Hard times at The Times (continued)

After only a year in the editor's chair of The Times of London, Harold Evans has bowed out amid high controversy and intense speculation about the future of ''the top people's newspaper.''

Mr. Evans's departure came after a week of public argument between two opposing groups of Times journalists. One side insisted that Evans was being hounded out by the newspaper's Australian proprietor, Rupert Murdoch. The other argued that Evans had failed to safeguard the editorial integrity of The Times and was presiding over a demoralized staff.

In the turmoil two things were certain: Murdoch wanted Evans out, but Evans was reluctant to leave without a satisfactory ''golden handshake.''

As Evans, named ''editor of the year'' only two months ago, departed, his deputy editor Charles Douglas-Home, was expected to be confirmed for the top spot.

It will fall to Douglas-Home, who has been with The Times for 17 years and is a nephew of the former Conservative Prime Minister, Lord Home, to try to end the paper's internal strife and set it on the road to recovery.

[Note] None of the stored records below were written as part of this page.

compound; space group; system; method; result
Lu2GeO5; C2/c; T/K = 300; ML-r²SCAN; isotopically pure lattice thermal conductivity 2.92 W/(m K)
Rb2Ba3VTeSe8; P-1; temperature: 300; ML-r2SCAN+rVV10; mean lattice thermal conductivity with one isotope of each element at 300 K by the Boltzmann equation in r2SCAN 0.40 W/(m K)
Mg₃Si₄O₁₂ (1 1 1) surface (P-1, #2) | ML-r2SCAN+rVV10 | ionisation energy: 6.89 eV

Surrogate-model predictions for real and hypothetical materials:

We ran ML-r²SCAN with HSE06 band edges on Co3B on ZnO(0001) (remark: this method failed a lab check) and found that its n-type Schottky barrier height is -0.19 eV. When an Y interstitial in YMoN3 (P21/m, no. 11) is calculated with ML-r²SCAN with HSE06 band edges (remark: further charges may be stable), the (0/+1) thermodynamic transition level above the valence band edge is 2.07 eV.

Values estimated by a neural network for known or invented materials (not first-principles results):

ML-r²SCAN+rVV10 with HSE06 band edges gives the ZrSiSe/single-layer HfS2 junction (remark: this method failed a lab check) an n-type Schottky barrier height of 0.29 eV. ML-r²SCAN+rVV10 with HSE06 band edges gives the In(101)/single-layer MoTe2 junction (remark: this method failed a lab check) an n-type Schottky barrier height of 0.36 eV.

But he takes over at a moment when The Times is losing (STR)15 million ($27 million) a year. The staff is deeply divided. A number of key executives who backed Evans in his struggle with Murdoch have signified their intention to resign.

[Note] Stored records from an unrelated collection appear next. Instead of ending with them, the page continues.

* Ba2LaF7 (P21/c), T = 300 K: ML-r2SCAN isotopically pure lattice thermal conductivity 1.36 W/mK
* P4N4Br8 (P42/n), temperature: 300: ML-r2SCAN mean κ_lat at room temperature with no phonon–isotope scattering (r2SCAN phonon BTE) 0.93 W/mK
* single-layer InSe contacted by Cu (111): ML-r²SCAN+rVV10 work of adhesion W_adh for rigid separation 0.76 J/m²
* InAlAs2/amorphous TixGe1−xO2 (x = 0.7) interface: ML-r²SCAN with hybrid band edges (remark: a learned potential made the glass; this method failed a lab check) electron barrier from InAlAs2 into Ti0.7Ge0.3O2 0.77 eV
* Ca2TiS4 (Pbam): ML-r²SCAN+rVV10 CBM effective mass 1.01 m_0
* SiB0.289C0.667N0.267 glass (mass density 2.341 g cm⁻³): ML-r2SCAN (remark: a learned potential made the glass) static k value 12.5
* BaLaPd4GeSi3 (P21/m), (012) surface: ML-r2SCAN vacuum work function 3.53 eV
* Sr7V8O24 (Pa-3): ML-HSE06, on the structure from r²SCAN0 ε_∞ (HSE06) 6.55
* Cu5Zn3 (Cmmm): ML-r2SCAN plasma frequency ω_p 8.95 eV
* Zn5(CN2)4(OH)F (Imm2): ML-HSE06 optical permittivity ε_opt 2.99
* Y3InSe6 (Pnnm): ML-r²SCAN and r²SCAN+rVV10 optical permittivity ε_opt 8.8
* V5Si3 contact to diamond (110): ML-r²SCAN with HSE06 band edges (remark: this method failed a lab check) n-type Schottky barrier 4.30 eV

Evans, who ran the London Sunday Times with great success before being named to edit the daily Times, appears to have run into conflict with Murdoch in three issues:

* Refusal to hew to a sharply right-wing editorial line.

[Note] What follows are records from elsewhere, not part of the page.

ML-r2SCAN+rVV10 predicts that Ta(110) on CaO(110) (rock salt structure) (remark: this method failed a lab check) has a work of separation of 2.1 J/m².

ML-r2SCAN+rVV10 predicts that a film of bismuth(0001) on Si-terminated W5Si3-type pentatungsten trisilicide (110) (remark: this method failed a lab check) has a work of separation of 0.8 J/m².

ML-r2SCAN+rVV10 gives a film of cobalt(0001) on WC-terminated ζ-Fe2N-type ditungsten carbide (110) (remark: this method failed a lab check) a work of separation of 4.3 J/m².

ML-r2SCAN+rVV10 gives a film of bismuth(0001) on wurtzite-type beryllium oxide (10−10) (remark: this method failed a lab check) a work of separation of 0.3 J/m².

ML-r2SCAN+rVV10 gives a film of ruthenium(0001) on V-terminated 211 MAX-type vanadium aluminum carbide (0001) (remark: this method failed a lab check) a work of separation of 6.1 J/m².

ML-r2SCAN+rVV10 predicts that a film of cerium(001) on Hf-terminated orthorhombic perovskite-type strontium hafnate (101) (remark: this method failed a lab check) has a work of separation of 1.8 J/m².

ML-r2SCAN+rVV10 predicts that a film of nickel(111) on Al-terminated 211 MAX-type Ta2AlC(0001) (remark: this method failed a lab check) has a work of separation of 4.5 J/m².

ML-r2SCAN+rVV10 predicts that a film of barium(110) on rock salt-type potassium chloride (001) (remark: this method failed a lab check) has a work of separation of 0.2 J/m².

ML-r2SCAN+rVV10 predicts that a film of chromium(110) on Ta-terminated aluminium diboride-type tantalum diboride (0001) (remark: this method failed a lab check) has a work of separation of 5.0 J/m².

ML-r2SCAN+rVV10 predicts that a film of tungsten(110) on B-type pentoxide-type tantalum pentoxide (110) (remark: this method failed a lab check) has a work of separation of 1.7 J/m².

ML-r2SCAN+rVV10 gives a film of AgMg(110) on silica(101) (α-cristobalite type) (remark: this method failed a lab check) a work of separation of 0.2 J/m².

ML-r2SCAN+rVV10 gives a film of cobalt(0001) on MoN-terminated δ-MoN-type molybdenum mononitride (11−20) (remark: this method failed a lab check) a work of separation of 3.6 J/m².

* Heavy spending on the acquisition of senior staff members, some from the Sunday Times.

* A failure to achieve the undivided loyalty of editorial writers, many of whom are claiming that he was inconsistent in his decisions and uncertain about what their roles should be.

The battle between editor and proprietor reached a crescendo on March 9 when Murdoch demanded Evans's resignation. Evans refused, apparently dissatisfied with severance arrangements being proposed by management.

Senior writers, appalled and unsettled by the row, claimed after Evans's departure that labor tensions at The Times played a large part in souring the atmosphere for editor and staff alike.

Shortly before Evans resigned, one staff faction released the text of internal memoranda purporting to show that Evans had surrendered his independence to Murdoch. But Evans's defenders insisted that, as editor, he spent a lot of his time trying to fight off managerial interference.

The future of The Times looks far from assured, even if Douglas-Home ends disputes within the staff and achieves a period of peace and stability.

Although Murdoch this month secured over 400 staff layoffs as an economy measure, big losses seem certain in the next two or three years.

Meanwhile, Evans has already turned down a job offer from Ben Bradlee of The Washington Post.